Retype every entry precisely and keep each line whole.

Saved data entries
==========

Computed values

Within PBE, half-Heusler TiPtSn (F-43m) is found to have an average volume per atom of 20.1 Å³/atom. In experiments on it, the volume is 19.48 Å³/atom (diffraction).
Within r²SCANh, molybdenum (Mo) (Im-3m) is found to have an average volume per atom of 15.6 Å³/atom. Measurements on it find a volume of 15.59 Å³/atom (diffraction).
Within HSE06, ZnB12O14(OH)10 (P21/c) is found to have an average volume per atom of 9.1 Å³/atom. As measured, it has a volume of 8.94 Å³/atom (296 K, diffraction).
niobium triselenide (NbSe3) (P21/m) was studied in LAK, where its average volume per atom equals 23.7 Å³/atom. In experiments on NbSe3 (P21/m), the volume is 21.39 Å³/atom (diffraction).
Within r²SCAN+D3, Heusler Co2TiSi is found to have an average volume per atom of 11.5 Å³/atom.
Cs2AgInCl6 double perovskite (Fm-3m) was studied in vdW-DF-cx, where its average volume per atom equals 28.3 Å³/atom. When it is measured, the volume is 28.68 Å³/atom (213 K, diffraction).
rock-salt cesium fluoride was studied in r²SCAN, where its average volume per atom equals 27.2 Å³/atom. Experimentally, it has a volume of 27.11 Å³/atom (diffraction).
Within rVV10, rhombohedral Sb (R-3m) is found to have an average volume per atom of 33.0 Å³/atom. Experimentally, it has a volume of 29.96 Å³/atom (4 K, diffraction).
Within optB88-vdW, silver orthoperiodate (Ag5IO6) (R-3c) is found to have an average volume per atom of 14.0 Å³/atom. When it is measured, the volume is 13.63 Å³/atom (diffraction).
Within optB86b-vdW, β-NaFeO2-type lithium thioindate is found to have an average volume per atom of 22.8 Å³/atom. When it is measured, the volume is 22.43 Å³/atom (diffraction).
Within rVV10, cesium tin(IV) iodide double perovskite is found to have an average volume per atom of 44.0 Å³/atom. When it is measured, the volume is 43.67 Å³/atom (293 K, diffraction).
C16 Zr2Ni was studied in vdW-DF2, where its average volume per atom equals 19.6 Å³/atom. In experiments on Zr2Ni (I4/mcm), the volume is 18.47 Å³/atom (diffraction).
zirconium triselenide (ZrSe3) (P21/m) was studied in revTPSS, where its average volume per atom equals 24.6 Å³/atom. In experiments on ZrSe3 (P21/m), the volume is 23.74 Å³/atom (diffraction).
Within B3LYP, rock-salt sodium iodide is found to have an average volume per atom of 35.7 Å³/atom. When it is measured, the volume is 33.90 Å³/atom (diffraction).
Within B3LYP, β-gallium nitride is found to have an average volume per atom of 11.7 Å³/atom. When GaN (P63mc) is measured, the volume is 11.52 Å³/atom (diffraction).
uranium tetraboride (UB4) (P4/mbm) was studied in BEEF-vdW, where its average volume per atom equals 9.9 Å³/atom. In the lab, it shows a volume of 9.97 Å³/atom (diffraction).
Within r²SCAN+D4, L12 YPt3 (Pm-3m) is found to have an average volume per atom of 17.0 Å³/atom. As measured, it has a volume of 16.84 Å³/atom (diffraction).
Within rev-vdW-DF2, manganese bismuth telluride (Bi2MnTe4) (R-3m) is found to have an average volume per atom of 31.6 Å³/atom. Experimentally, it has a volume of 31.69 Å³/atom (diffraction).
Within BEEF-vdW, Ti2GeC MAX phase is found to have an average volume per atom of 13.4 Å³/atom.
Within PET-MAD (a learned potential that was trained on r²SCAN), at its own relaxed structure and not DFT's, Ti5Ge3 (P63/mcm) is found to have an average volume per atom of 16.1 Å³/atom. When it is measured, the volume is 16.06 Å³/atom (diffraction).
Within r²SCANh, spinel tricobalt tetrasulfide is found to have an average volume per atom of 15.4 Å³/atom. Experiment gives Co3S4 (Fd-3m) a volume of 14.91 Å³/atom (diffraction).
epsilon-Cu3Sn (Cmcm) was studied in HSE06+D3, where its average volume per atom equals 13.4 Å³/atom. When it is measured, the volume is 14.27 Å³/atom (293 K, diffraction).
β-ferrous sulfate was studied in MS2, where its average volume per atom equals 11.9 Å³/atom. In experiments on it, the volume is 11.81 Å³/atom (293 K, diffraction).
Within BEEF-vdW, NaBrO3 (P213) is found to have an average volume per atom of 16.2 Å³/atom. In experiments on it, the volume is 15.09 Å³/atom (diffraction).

==========

_Answer area:_
Computed values

Within PBE, half-Heusler TiPtSn (F-43m) is found to have an average volume per atom of 20.1 Å³/atom. In experiments on it, the volume is 19.48 Å³/atom (diffraction).
Within r²SCANh, molybdenum (Mo) (Im-3m) is found to have an average volume per atom of 15.6 Å³/atom. Measurements on it find a volume of 15.59 Å³/atom (diffraction).
Within HSE06, ZnB12O14(OH)10 (P21/c) is found to have an average volume per atom of 9.1 Å³/atom. As measured, it has a volume of 8.94 Å³/atom (296 K, diffraction).
niobium triselenide (NbSe3) (P21/m) was studied in LAK, where its average volume per atom equals 23.7 Å³/atom. In experiments on NbSe3 (P21/m), the volume is 21.39 Å³/atom (diffraction).
Within r²SCAN+D3, Heusler Co2TiSi is found to have an average volume per atom of 11.5 Å³/atom.
Cs2AgInCl6 double perovskite (Fm-3m) was studied in vdW-DF-cx, where its average volume per atom equals 28.3 Å³/atom. When it is measured, the volume is 28.68 Å³/atom (213 K, diffraction).
rock-salt cesium fluoride was studied in r²SCAN, where its average volume per atom equals 27.2 Å³/atom. Experimentally, it has a volume of 27.11 Å³/atom (diffraction).
Within rVV10, rhombohedral Sb (R-3m) is found to have an average volume per atom of 33.0 Å³/atom. Experimentally, it has a volume of 29.96 Å³/atom (4 K, diffraction).
Within optB88-vdW, silver orthoperiodate (Ag5IO6) (R-3c) is found to have an average volume per atom of 14.0 Å³/atom. When it is measured, the volume is 13.63 Å³/atom (diffraction).
Within optB86b-vdW, β-NaFeO2-type lithium thioindate is found to have an average volume per atom of 22.8 Å³/atom. When it is measured, the volume is 22.43 Å³/atom (diffraction).
Within rVV10, cesium tin(IV) iodide double perovskite is found to have an average volume per atom of 44.0 Å³/atom. When it is measured, the volume is 43.67 Å³/atom (293 K, diffraction).
C16 Zr2Ni was studied in vdW-DF2, where its average volume per atom equals 19.6 Å³/atom. In experiments on Zr2Ni (I4/mcm), the volume is 18.47 Å³/atom (diffraction).
zirconium triselenide (ZrSe3) (P21/m) was studied in revTPSS, where its average volume per atom equals 24.6 Å³/atom. In experiments on ZrSe3 (P21/m), the volume is 23.74 Å³/atom (diffraction).
Within B3LYP, rock-salt sodium iodide is found to have an average volume per atom of 35.7 Å³/atom. When it is measured, the volume is 33.90 Å³/atom (diffraction).
Within B3LYP, β-gallium nitride is found to have an average volume per atom of 11.7 Å³/atom. When GaN (P63mc) is measured, the volume is 11.52 Å³/atom (diffraction).
uranium tetraboride (UB4) (P4/mbm) was studied in BEEF-vdW, where its average volume per atom equals 9.9 Å³/atom. In the lab, it shows a volume of 9.97 Å³/atom (diffraction).
Within r²SCAN+D4, L12 YPt3 (Pm-3m) is found to have an average volume per atom of 17.0 Å³/atom. As measured, it has a volume of 16.84 Å³/atom (diffraction).
Within rev-vdW-DF2, manganese bismuth telluride (Bi2MnTe4) (R-3m) is found to have an average volume per atom of 31.6 Å³/atom. Experimentally, it has a volume of 31.69 Å³/atom (diffraction).
Within BEEF-vdW, Ti2GeC MAX phase is found to have an average volume per atom of 13.4 Å³/atom.
Within PET-MAD (a learned potential that was trained on r²SCAN), at its own relaxed structure and not DFT's, Ti5Ge3 (P63/mcm) is found to have an average volume per atom of 16.1 Å³/atom. When it is measured, the volume is 16.06 Å³/atom (diffraction).
Within r²SCANh, spinel tricobalt tetrasulfide is found to have an average volume per atom of 15.4 Å³/atom. Experiment gives Co3S4 (Fd-3m) a volume of 14.91 Å³/atom (diffraction).
epsilon-Cu3Sn (Cmcm) was studied in HSE06+D3, where its average volume per atom equals 13.4 Å³/atom. When it is measured, the volume is 14.27 Å³/atom (293 K, diffraction).
β-ferrous sulfate was studied in MS2, where its average volume per atom equals 11.9 Å³/atom. In experiments on it, the volume is 11.81 Å³/atom (293 K, diffraction).
Within BEEF-vdW, NaBrO3 (P213) is found to have an average volume per atom of 16.2 Å³/atom. In experiments on it, the volume is 15.09 Å³/atom (diffraction).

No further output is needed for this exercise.